To resolve any potential mistranslation, the team recommended changing the example to a female wearing a dress. Vestido, or dress, carries the same meaning for all Portuguese speakers.

Henriques, of Vermoim, Maia, Portugal, who is also an English as a Second Language (ESL) teacher, says part of the challenge of translating Toastmasters material is to ensure the path doesn’t sound too English. “The goal is that the end product can be read as a stand-alone Portuguese version.”

Phrases or individual words can present challenges not just across countries but within them too. Mueller, the German reviewer, hails from Weissach, Baden-Württemberg, Germany. He is a native speaker of German and Swabian (a language spoken in southwestern Germany). “Even within two languages in one nation, like Swabian and German, certain expressions can have significantly different meaning,” he says.

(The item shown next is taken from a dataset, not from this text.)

Simulation summary

- Nb13Co11Ge12 [Pm, no. 6], compare: mixture: DFT (LDA) volume in LDA 13.71 Å³ per atom, formation energy in LDA -0.523 eV per atom, largest moment on an atom in LDA 0.00 μB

For example, one particular phrase, when uttered in Swabian, is a statement of astonishment. However, used in German, it is profane and rude. If you speak English, Mueller points out, you will probably find similar scenarios in using words and phrases across American English, British English, Indian English, Australian English, and New Zealand English.


Taking the Initiative

You don’t have to be a culture expert to increase your ability to communicate across languages and regions, whether with humor or other content. As a Toastmaster, you have access to tools that can help you improve your self-awareness. Many of Pathways’ paths offer projects such as “Active Listening,” “Connect With Your Audience,” and “Understanding Emotional Intelligence.” Each of these provides strategies for communicating with, and expanding your awareness of, other people.

And of course, clubs meet in over 140 different countries, which means you have a network of individuals to converse with, learn from, and engage with to improve your own skills. Consider visiting a club in another country if you are traveling there for work or a vacation. Members who have done so say the experience is fun and enlightening.

You can also meet and converse with other members on social networking sites like Facebook, Twitter, and LinkedIn, or even at District conferences or the Toastmasters International Convention.

Mueller says that his experience as a Translation Reviewer has taught him to pay more attention to his words, actions, and how he comes across to others. “In an ever more related and connected world, communication and consciously expressing yourself are becoming more important.”